Sky Earnings, Subscribers Up As UK And Germany Drive Growth
In only its second report since it consolidated its operations in the UK, Germany and Italy to create Europe’s biggest pay TV platform, Sky reported increased earnings as television subscriber growth and demand for products such as broadband in the UK and Germany drove revenue for the pan-Euro giant.
Shares in Sky at one point rose almost 5% in early trading on the FTSE 100 as the company posted a 20% jump in nine-month profit from the same period the previous year and recorded its best third quarter subscriber growth in over a decade. Total revenues across its European businesses for the nine months rose 5% to $12.6 billion.
Sky said operating profit before exceptional items in the nine months ended March 31 jumped 20% year-over-year to £1.03 billion ($1.54 billion). Revenue from operations in the U.K. and Ireland climbed 6%. In Germany, it increased 9%. Revenue in Italy dropped 1%, but did produce its best third quarter performance for three years.

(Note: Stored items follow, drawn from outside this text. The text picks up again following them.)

Estimates, from a fitted model

For each compound: ML-estimated energy gap [eV]; ML-estimated T_m [K]
Ag2AlTe4: 0.72 870
Bi2S0.08Te2.92: 0.19 850
Sr2V2CuO8: 2.1 1600
AlAs0.3Sb0.7: 1.6 1400
BiCuOS0.79Se0.21: 1.0 1200
CaZrO0.34S2.66: 2.3 1600
AlInCoS4: 1.9 1400
Rb2Hg6Se7: 1.1 920
Ga0.026Sn0.2907Ge0.6783Mo0.005O2: 4.3 1600
LiCSN (R3m): 5.4 570
Ga0.05TePb0.95: 0.36 1100
LaH3NBr3: 5.0 720
NdMnTeO: 1.5 1800
Ba3NdSi2O9: 6.0 2100
CoAg2TeSe4: 0.74 800
LaSI: 3.5 1500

A fitted model's guesses (not calculations):

Y₃RhZn₃ in Imm2 was studied in ML-r²SCAN, where its longitudinal sound speed equals 4.1 km/s. Within ML-r²SCAN+U, CaFeGa₄O₈ in Cm is found to have a longitudinal sound speed of 6.5 km/s. Within ML-r²SCAN+rVV10, HoBiTe₃ in R3m is found to have a longitudinal sound speed of 2.7 km/s. Within ML-r²SCAN, BaSrGa₂In₄ in Amm2 is found to have a longitudinal sound speed of 3.4 km/s. Within ML-r²SCAN+rVV10, La₂AgGaN in P2₁/m is found to have a longitudinal sound speed of 3.8 km/s. Sr₃ScNi₈ in R3m was studied in ML-r²SCAN, where its longitudinal sound speed equals 4.5 km/s. Sc2Cu11BiS12 in I-42m was studied in ML-r²SCAN, where its longitudinal sound speed equals 4.8 km/s. BaHfAlSiSe6 in P-1 was studied in ML-r²SCAN+rVV10, where its longitudinal sound speed equals 3.1 km/s. Within ML-r²SCAN, La₂YCu₆ in P6/mmm is found to have a longitudinal sound speed of 3.8 km/s. Ba₃Zr₂O₇ in I4/mmm was studied in ML-r²SCAN, where its longitudinal sound speed equals 6.1 km/s. Ba2Y5MgAsN5 in P-31m was studied in ML-r²SCAN, where its longitudinal sound speed equals 5.3 km/s. PdPtZn in P6₃/mmc was studied in ML-r²SCAN, where its longitudinal sound speed equals 4.3 km/s. Ca₂IrPt₃In₄ in P4̄m2 was studied in ML-r²SCAN, where its longitudinal sound speed equals 3.5 km/s. CuVMo2B4 in Amm2 was studied in ML-r²SCAN, where its longitudinal sound speed equals 8.4 km/s. Nd₄AuTeS₂ in P2/m was studied in ML-r²SCAN+rVV10, where its longitudinal sound speed equals 4.0 km/s. CaNdCo₂Ge₄ in Amm2 was studied in ML-r²SCAN, where its longitudinal sound speed equals 4.8 km/s. Within ML-r²SCAN, Fe8Zn in I4/mmm is found to have a longitudinal sound speed of 5.5 km/s. Mg₃TcIr₂Al₃ in P6̄2m was studied in ML-r²SCAN, where its longitudinal sound speed equals 5.4 km/s. WNCl3 in P-1 was studied in ML-r²SCAN+rVV10, where its longitudinal sound speed equals 2.5 km/s. Ba₃In₄Pb in Cmcm was studied in ML-r²SCAN, where its longitudinal sound speed equals 3.0 km/s. TiIrMg₂ in Cmcm was studied in ML-r²SCAN, where its longitudinal sound speed equals 4.9 km/s. Within ML-r²SCAN, Rh2Ta9S6 in P-62m is found to have a longitudinal sound speed of 4.4 km/s. Within ML-r²SCAN, Ba₃CaSi₂O₈ in P3 is found to have a longitudinal sound speed of 5.5 km/s. CoIrPt6 in Amm2 was studied in ML-r²SCAN, where its longitudinal sound speed equals 4.4 km/s. Sc₇NF₁₂ in R3̄ was studied in ML-r²SCAN, where its longitudinal sound speed equals 5.9 km/s. Within ML-r²SCAN, Zr₂TeO₆ in P4₂/mnm is found to have a longitudinal sound speed of 6.9 km/s. Sr8P3Ru2N14 in P-1 was studied in ML-r²SCAN, where its longitudinal sound speed equals 5.7 km/s. BaSnGe3O9 in P-6c2 was studied in ML-r²SCAN, where its longitudinal sound speed equals 5.7 km/s. Within ML-r²SCAN, Y₄PdPt₂ in R3̄m is found to have a longitudinal sound speed of 3.9 km/s. Within ML-r²SCAN+rVV10, Ca₂LaGeN in P4/mmm is found to have a longitudinal sound speed of 5.7 km/s. ScIr6Al5 in Ibam was studied in ML-r²SCAN, where its longitudinal sound speed equals 5.5 km/s. Within ML-r²SCAN, CaY₄Sc₄Ge₁₀ in P2₁ is found to have a longitudinal sound speed of 5.3 km/s.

“The UK and Ireland delivered a stand-out performance, reporting both the highest customer growth and lowest churn for 11 years,” said Sky chief exec Jeremy Darroch. “We took share in broadband and grew strongly in TV as our dual-brand strategy with Now TV and Sky continues to deliver.”

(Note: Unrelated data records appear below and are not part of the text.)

Output of a DFT surrogate for known or invented materials:

Calculations on Zr₃Cu₄Si₂/SiGe (110) with ML-r²SCAN with HSE06 band edges (remark: this method failed a lab check) yield a Schottky barrier height for holes of 0.50 eV.
With ML-r²SCAN with HSE06 band edges, we obtain for HfGa₂/ZnO (0001) (remark: this method failed a lab check) a Schottky barrier height for holes of 3.39 eV.
Calculations on ScPt₃/Ga₂AsP (001) with ML-r²SCAN with HSE06 band edges (remark: this method failed a lab check) yield a Schottky barrier height for holes of 0.84 eV.
With ML-r²SCAN with HSE06 band edges, we obtain for V₃Si/SiGe (110) (remark: this method failed a lab check) a Schottky barrier height for holes of 0.42 eV.
With ML-r²SCAN with HSE06 band edges, we obtain for V₂C/InAs (100) (remark: this method failed a lab check) a Schottky barrier height for holes of 0.64 eV.
With ML-r²SCAN with HSE06 band edges, we obtain for ZrRu/diamond (111) (remark: this method failed a lab check) a Schottky barrier height for holes of 1.26 eV.
Calculations on Re₃B/c-BN (110) with ML-r²SCAN with HSE06 band edges (remark: this method failed a lab check) yield a Schottky barrier height for holes of 2.76 eV.
Calculations on Mo₃Os/ZnO (0001) with ML-r²SCAN with HSE06 band edges (remark: this method failed a lab check) yield a Schottky barrier height for holes of 2.94 eV.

- Sr5Sb2O9(O2) [C2]: ML-r²SCAN mean electron mass 0.8 m_e
- CrC7O5NHF2 [P-1]: ML-r2SCAN+rVV10 mean electron mass 10 m_e
- Cu6Na2Si6HO19 [P-1]: ML-r2SCAN+U mean electron mass 19 m_e
- Cs2NaYBr6 [I4/m]: ML-r2SCAN+rVV10 mean electron mass 2.1 m_e
- PbPdNpSrO6 [P21/c]: ML-r²SCAN mean electron mass 5 m_e
- Sc7La9O24 [P-1]: ML-r2SCAN+rVV10 mean electron mass 1.9 m_e
- Cd2K2Te2Se [C2/m]: ML-r2SCAN+rVV10 mean electron mass 0.25 m_e
- C28H28I2N2O12 [P-1]: ML-r2SCAN+rVV10 mean electron mass 8 m_e
- RbInC2O6 [R-3]: ML-r²SCAN mean electron mass 0.9 m_e
- Mg4N2Se [Cmcm]: ML-r²SCAN mean electron mass 0.23 m_e
- Ag3NdSe3 [R-3]: ML-r²SCAN mean electron mass 0.19 m_e
- TaEuSr2O6 [R-3]: ML-r²SCAN mean electron mass 9 m_e
- C14H20Ti2LiO8Br2 [P-1]: ML-r2SCAN+rVV10 mean electron mass 24 m_e
- TiLiCsGe2H4N6 [P-1]: ML-r2SCAN+rVV10 mean electron mass 3 m_e
- Sr4H14C20Br3N2F [R-3m]: ML-r2SCAN+rVV10 mean electron mass 1.1 m_e
- WLi3NaO5 [P-1]: ML-r²SCAN mean electron mass 6 m_e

Darroch added that Sky would be spending almost $7 billion on new original content in the coming. Sky has already shown its appetite to increase its homegrown production with an enhanced output deal with HBO that includes a co-development and co-production element, as well as co-financing the likes of Fortitude, with a reported $40 million budget.
The U.K.’s market-leading pay-television operator said it added 242,000 new customers in the third quarter, up 70% year-over-year. The number of products its existing customers use, including broadband Internet and high-definition TV, jumped by more than one million, up from a rise of 764,000.
Sky, previously known as BSkyB, has finally completed its acquisition of Sky Italia and majority interest in Sky Deutschland to create a European TV giant in a deal worth nearly $11 billion in November last year. Rupert Murdoch, through 21st Century Fox, owns a 39% stake in the company.